Ballista is will be a proof-of-concept distributed compute platform based on Kubernetes and the Rust implementation of Apache Arrow.
This is not my first attempt at building something like this. I originally wanted DataFusion to be a distributed compute platform but this was overly ambitious at the time, and it ended up becoming an in-memory query execution engine for the Rust implementation of Apache Arrow. However, DataFusion now provides a good foundation to have another attempt at building a modern distributed compute platform in Rust.
My goal is to use this repo to move fast and try out ideas that eventually can be contributed back to Apache Arrow and to help drive requirements for Apache Arrow and DataFusion.
I will be working on this project in my spare time, which is limited, so progress will likely be slow.
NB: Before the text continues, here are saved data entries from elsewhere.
compound & symmetry & case & functional & remark & result \\
\hline
Hg2Cd4S2Te3Se & Cm & - & Stillinger-Weber (force field) & - & shear modulus (Hill average) 22.45 GPa; Young's modulus (Hill average) 58.33 GPa; Poisson's ratio (Hill average) 0.299; longitudinal speed of sound in a polycrystal 3.493 km/s; transverse speed of sound in a polycrystal 1.870 km/s; elastic Debye temperature 200.8 K \\
ordered Cd$_{0.5}$Hg$_{0.5}$S & P4/mmm, #123 & - & MACE-MPA-0 (machine-learned potential) & - & shear modulus (Hill average) 24.42 GPa; Young's modulus (Hill average) 65.44 GPa; elastic constant C11 103.4 GPa; elastic constant C12 50.61 GPa; elastic constant C13 52.51 GPa; elastic constant C33 96.38 GPa \\
SnPb2S3 & P-3m1 & - & r2SCAN & - & shear modulus (Hill average) 32.78 GPa; Young's modulus (Hill average) 82.71 GPa; elastic constant C11 98.90 GPa; elastic constant C12 30.15 GPa; elastic constant C13 44.03 GPa \\
Ta$_3$NaK$_2$O$_9$ & P$\bar{3}$m1, #164 & - & PBEsol & - & shear modulus (Hill average) 124.1 GPa; Young's modulus (Hill average) 309.7 GPa; elastic constant C11 362.5 GPa; elastic constant C12 109.9 GPa; elastic constant C13 142.8 GPa \\
PtFeCaSi$_2$ & I$\bar{4}$m2, #119 & - & SevenNet-l3i5 (machine-learned potential) & - & shear modulus (Hill average) 47.45 GPa; Young's modulus (Hill average) 125.0 GPa; elastic constant C11 173.5 GPa; elastic constant C12 76.87 GPa; elastic constant C13 87.33 GPa; elastic constant C33 180.0 GPa \\
BiInCdTe & R3m, #160 & - & SevenNet-0+D3(BJ) (machine-learned potential) & - & shear modulus (Hill average) 8.39 GPa; Young's modulus (Hill average) 23.49 GPa; elastic constant C11 49.96 GPa; elastic constant C12 32.74 GPa; elastic constant C13 32.17 GPa; elastic constant C33 57.55 GPa \\
FeReGe & P6$_3$/mmc, #194 & - & MACE-MPA-0 (machine-learned potential) & - & shear modulus (Hill average) 42.62 GPa; Young's modulus (Hill average) 121.1 GPa; elastic constant C11 325.9 GPa; elastic constant C12 230.6 GPa; elastic constant C13 180.6 GPa; elastic constant C33 456.8 GPa \\
CrMoW$_2$N$_4$ & P$\bar{6}$, #174 & - & PET-OMat-S (machine-learned potential) & - & shear modulus (Hill average) 191.2 GPa; Young's modulus (Hill average) 485.4 GPa; highest zone-centre vibration of the computed cell 634.4 cm⁻¹; energy relative to the P-6m2 order -7.782 meV/atom; Poisson's ratio (Hill average) 0.269; longitudinal speed of sound in a polycrystal 7.038 km/s \\
RaNiCl6 & R-3m & on the lattice of RaPdCl6 & PBEsol & - & shear modulus (Hill average) 4.21 GPa; Young's modulus (Hill average) 11.61 GPa; elastic constant C11 17.76 GPa; elastic constant C12 10.33 GPa; elastic constant C13 11.72 GPa; elastic constant C33 59.51 GPa \\
ordered Y$_2$Si$_{0.5}$Ge$_{0.5}$Te & Cmmm, #65 & - & PET-OMat-S (machine-learned potential) & - & shear modulus (Hill average) 33.97 GPa; Young's modulus (Hill average) 86.81 GPa; Poisson's ratio (Hill average) 0.278; longitudinal speed of sound in a polycrystal 4.516 km/s; transverse speed of sound in a polycrystal 2.506 km/s; elastic Debye temperature 276.0 K \\
AlIrF$_6$ & R$\bar{3}$, #148 & - & r2SCAN & - & shear modulus (Hill average) 43.70 GPa; Young's modulus (Hill average) 103.7 GPa; elastic constant C11 104.6 GPa; elastic constant C12 0.52 GPa; elastic constant C13 48.33 GPa \\
ordered Mg$_{0.5}$Zn$_{0.5}$Se$_{0.5}$Te$_{0.5}$ & Pmm2, #25 & - & SevenNet-l3i5 (machine-learned potential) & - & shear modulus (Hill average) 17.59 GPa; Young's modulus (Hill average) 46.53 GPa; Poisson's ratio (Hill average) 0.323; longitudinal speed of sound in a polycrystal 3.949 km/s; transverse speed of sound in a polycrystal 2.021 km/s; elastic Debye temperature 220.5 K \\
ordered Cd$_{0.6}$Zn$_{0.4}$Se$_{0.8}$Te$_{0.2}$ & R3m, #160 & - & PET-OMAD-S+D3(BJ) (machine-learned potential) & - & shear modulus (Hill average) 16.75 GPa; Young's modulus (Hill average) 45.68 GPa; elastic constant C11 78.30 GPa; elastic constant C12 41.42 GPa; elastic constant C13 41.24 GPa; elastic constant C33 101.1 GPa \\
Ga$_2$CuSbSe$_2$ & I$\bar{4}$m2, #119 & - & PET-MAD-S 1.6 (machine-learned potential) & - & shear modulus (Hill average) 29.06 GPa; Young's modulus (Hill average) 74.45 GPa; elastic constant C11 101.7 GPa; elastic constant C12 24.43 GPa; elastic constant C13 44.61 GPa; elastic constant C33 79.07 GPa \\
Ga$_5$Fe & I4/mcm, #140 & - & PET-OMat-S (machine-learned potential) & - & shear modulus (Hill average) 35.37 GPa; Young's modulus (Hill average) 92.35 GPa; elastic constant C11 140.3 GPa; elastic constant C12 27.64 GPa; elastic constant C13 52.28 GPa; elastic constant C33 180.3 GPa \\
Bi$_4$Ga$_4$CdSe & R3m, #160 & - & PET-OMAD-S (machine-learned potential) & - & shear modulus (Hill average) 16.32 GPa; Young's modulus (Hill average) 43.32 GPa; elastic constant C11 68.12 GPa; elastic constant C12 31.47 GPa; elastic constant C13 25.85 GPa; elastic constant C33 72.64 GPa \\
TaMn$_2$S$_4$ & C2/m, #12 & - & SevenNet-0 (machine-learned potential) & - & shear modulus (Hill average) 36.13 GPa; Young's modulus (Hill average) 95.37 GPa; Poisson's ratio (Hill average) 0.320; longitudinal speed of sound in a polycrystal 4.643 km/s; transverse speed of sound in a polycrystal 2.389 km/s; elastic Debye temperature 318.1 K \\
CuMoHf$_6$ & Pmmm, #47 & - & MACE-MPA-0 (machine-learned potential) & - & shear modulus (Hill average) 47.11 GPa; Young's modulus (Hill average) 125.0 GPa; Poisson's ratio (Hill average) 0.326; longitudinal speed of sound in a polycrystal 3.780 km/s; transverse speed of sound in a polycrystal 1.920 km/s; elastic Debye temperature 236.1 K \\
Ta$_5$Hf$_3$N$_8$ & Amm2, #38 & - & MACE-MPA-0 (machine-learned potential) & - & shear modulus (Hill average) 161.4 GPa; Young's modulus (Hill average) 415.6 GPa; Poisson's ratio (Hill average) 0.288; longitudinal speed of sound in a polycrystal 6.077 km/s; transverse speed of sound in a polycrystal 3.317 km/s; elastic Debye temperature 495.5 K \\
Hg$_2$Au$_4$Ca & I4/mmm, #139 & - & PET-OMAD-S (machine-learned potential) & - & shear modulus (Hill average) 16.44 GPa; Young's modulus (Hill average) 46.67 GPa; elastic constant C11 128.8 GPa; elastic constant C12 79.19 GPa; elastic constant C13 73.70 GPa; elastic constant C33 158.8 GPa \\
MgLi$_2$I$_4$ & Cmmm, #65 & - & PET-OMat-S (machine-learned potential) & - & shear modulus (Hill average) 9.24 GPa; Young's modulus (Hill average) 23.02 GPa; Poisson's ratio (Hill average) 0.246; longitudinal speed of sound in a polycrystal 2.577 km/s; transverse speed of sound in a polycrystal 1.495 km/s; elastic Debye temperature 156.7 K \\
Bi$_2$Lu$_2$Cs$_2$S & I4/mmm, #139 & - & PET-OMat-S (machine-learned potential) & - & shear modulus (Hill average) 14.87 GPa; Young's modulus (Hill average) 36.96 GPa; elastic constant C11 80.64 GPa; elastic constant C12 18.41 GPa; elastic constant C13 4.54 GPa; elastic constant C33 29.58 GPa \\
SiSe2 & P-3m1 & on the lattice of SiS2 & optB88-vdW & - & shear modulus (Hill average) 45.76 GPa; Young's modulus (Hill average) 119.0 GPa; elastic constant C11 251.3 GPa; elastic constant C12 85.63 GPa; elastic constant C13 43.56 GPa; elastic constant C33 120.0 GPa \\
W$_2$PbSrS$_8$ & I$\bar{4}$, #82 & - & PET-MAD-S 1.6 (machine-learned potential) & - & shear modulus (Hill average) 13.27 GPa; Young's modulus (Hill average) 35.81 GPa; elastic constant C11 60.85 GPa; elastic constant C12 35.43 GPa; elastic constant C13 29.38 GPa; elastic constant C33 50.07 GPa \\
CoNb$_5$Si$_2$ & P$\bar{4}$m2, #115 & - & PET-OMat-S (machine-learned potential) & - & shear modulus (Hill average) 67.97 GPa; Young's modulus (Hill average) 180.2 GPa; elastic constant C11 305.2 GPa; elastic constant C12 116.9 GPa; elastic constant C13 91.30 GPa; elastic constant C33 343.6 GPa \\
LuTaO4 & Cmc21 & - & r2SCAN & - & shear modulus (Hill average) 72.90 GPa; Young's modulus (Hill average) 182.0 GPa; Poisson's ratio (Hill average) 0.248; longitudinal speed of sound in a polycrystal 4.945 km/s; transverse speed of sound in a polycrystal 2.862 km/s \\
W$_3$Zr & Immm, #71 & - & EAM (force field) & - & shear modulus (Hill average) 116.4 GPa; Young's modulus (Hill average) 301.0 GPa; Poisson's ratio (Hill average) 0.293; longitudinal speed of sound in a polycrystal 5.018 km/s; transverse speed of sound in a polycrystal 2.717 km/s; elastic Debye temperature 351.6 K \\
KAuH3 & I4/mmm & - & PET-OMat-S (machine-learned potential) & - & shear modulus (Hill average) 9.31 GPa; Young's modulus (Hill average) 22.83 GPa; elastic constant C11 24.81 GPa; elastic constant C12 7.44 GPa; elastic constant C13 7.59 GPa; elastic constant C33 30.73 GPa \\
CoMo & Pnma, #62 & - & MACE-MPA-0 (machine-learned potential) & - & shear modulus (Hill average) 78.55 GPa; Young's modulus (Hill average) 211.6 GPa; Poisson's ratio (Hill average) 0.347; longitudinal speed of sound in a polycrystal 5.801 km/s; transverse speed of sound in a polycrystal 2.811 km/s; elastic Debye temperature 400.6 K \\
ordered Zr$_{0.2}$Ti$_{0.8}$S$_2$ & P$\bar{3}$m1, #164 & - & r²SCAN+D3(BJ) & - & shear modulus (Hill average) 30.19 GPa; Young's modulus (Hill average) 73.06 GPa; elastic constant C11 152.7 GPa; elastic constant C12 30.84 GPa; elastic constant C13 9.58 GPa \\
C$_{28}$H$_{14}$I$_2$N$_4$ & P$\bar{1}$, #2 & - & PET-MAD-S 1.6+D3(BJ) (machine-learned potential) & doubtful: it relaxed to a cell whose proportions differ from the given one's by over 8% & shear modulus (Hill average) 4.78 GPa; Young's modulus (Hill average) 12.56 GPa; Poisson's ratio (Hill average) 0.313 \\
FeCuO3 & R-3 & - & PET-OMat-S (machine-learned potential) & - & shear modulus (Hill average) 75.11 GPa; Young's modulus (Hill average) 197.1 GPa; elastic constant C11 283.7 GPa; elastic constant C12 139.9 GPa; elastic constant C13 120.5 GPa; elastic constant C33 250.2 GPa \\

- README describing project
- Define service and minimal query plan in protobuf file
- Generate code from protobuf file
- Implement skeleton gRPC server
- Implement skeleton gRPC client
- Client can send query plan
- Server can receive query plan
- CLI to create cluster using Kubernetes
- Server can translate protobuf query plan to DataFusion query plan
- Server can execute query plan using DataFusion
- Server can write results to CSV files
- Server can stream Arrow data back to client
- Benchmarks
- Implement Flight protocol
Currently depends on https://github.com/tower-rs/tower-grpc/tree/master/tower-grpc being cloned in a parallel directory.
Open two terminal sessions. In first session, run:
cargo run --bin server
In second terminal, run:
cargo run --example client
So far, this just sends a logical query plan from the client to the server.